Africa: We’ll be last airline to operate B737-Max-8 after FAA recertification — Ethiopian Airlines
Ethiopian Airlines says it will be the last airline to operate the Boeing 737-Max-800 aircraft after adjustment and recertification by the Federal Aviation Authority (FAA) of the United States. The News Agency of Nigeria (NAN) reports that Mr Esayas Hailu, Managing Director, Ethiopian International Services, disclosed this while speaking with newsmen on Wednesday in Addis Ababa, Ethiopia.

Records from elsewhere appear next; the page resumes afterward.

When a (100) slab of YZnSn2 [P4/nmm] (4.3 Å film) is calculated with r2SCAN, the ⟨dNN⟩ is 2.769 Å, the height difference between the highest and lowest nuclei in the film is 3.140 Å and the minimum distance between any two atoms is 2.610 Å.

Computed values

HSE06 run on rutile GeO₂ (P4₂/mnm), +1.5% biaxial strain in the (001) plane finished: theoretical direct band gap = 2.605 eV; vs measured: unstrained GeO2 (rutile, P42/mnm): band gap = 4.68 eV
PET-OMat-S (machine-learned potential) run on Mg₃Zn₅Se₂Te₆ (R3m) finished: mean atomic volume = 29.7 Å^3/atom
PBE run on PtZnGe₂ (P-3m1) finished: C13 = 50.71 GPa, C33 = 174.1 GPa, C44 = 26.28 GPa, ν_VRH = 0.356, speed of sound (longitudinal, polycrystalline) = 3.602 km s⁻¹, shear sound speed (polycrystalline) = 1.703 km s⁻¹
LDA run on Br₂Cl₃F₃ (Cm) (remark: doubtful: it relaxed to a cell whose proportions differ from the given one's by over 8%) finished: formation energy from the elements = -0.67 eV atom⁻¹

NAN reports that Ethiopian Airlines flight ET302 en route Nairobi from Addis Ababa had crashed six minutes after take-off, killing all 157 persons on board on March 10, 2019. The incident had led to the grounding of the B737-Max-800 aircraft by Ethiopian Airlines and other airlines across the world over safety concerns.

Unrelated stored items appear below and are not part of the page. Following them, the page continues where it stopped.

First-principles data

Compound	Space group	Method	Remark	net magnetic moment μ [μB/atom]
MnAu8Sc7S16	C2/m	r2SCANh	the magnetic order is undecided	0.12
Pb3TiO6	Cmc2_1	r2SCAN+rVV10	-	0.00
Bi2GeTe4	R-3m	optB88-vdW	-	0.00
Hf2MoSi2	P4/mbm	r²SCAN	-	0.00
LaRu4Ge6	I-42m	r²SCAN	-	0.00
La2Ni2Rh	Immm	r²SCAN	-	0.00
Cu31Ag9	P1	r²SCAN	-	0.00
ordered In0.5GaAl0.5O3	P-1	r²SCAN	-	0.00
ZrGeTe4	Cmc2_1	r2SCAN+rVV10	-	0.00
GeIrSe	P2_1	r²SCAN	-	0.00
Rb2PaF7	C2/c	r²SCAN	-	0.00
HfMo7S16	Cm	r2SCAN+D4	-	0.00
LaCO	C2/m	r2SCAN+rVV10	-	0.00
Ca3AlN3	P6_3/m	r²SCAN	-	0.00
GeS2	I-42d	HSE	-	0.00
BaMg2S3	Immm	r²SCAN	-	0.00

Hailu said: “Ethiopian Airlines has grounded four B737-Max-800 aircrafts with an order for 27 more which will be determined after the adjustment by Boeing. “ET has vowed to be the last airline to fly that aircraft. We can only fly it after others in Europe, America and the Gulf States have and after it has been recertified by the FAA.
“Boeing will also come up with a list of other trainings for our pilots and crew because we have a B737-Max-800 Simulator in our facility.” He said the airline was saddened by the loss of the lives of its crew and passengers, adding that the incident had, however, strengthened its brand globally. “Everybody knew that it was the design of the aircraft that led to the crash and Boeing and the FAA have attested to that.
“Our commercial brand emerged stronger and the public’s confidence to travel with us have not been affected,” Hailu said. He thanked the Nigerian media, people and government for the support given to Ethiopian Airlines during the unfortunate incident, stressing that it had further strengthened the bond between both nations.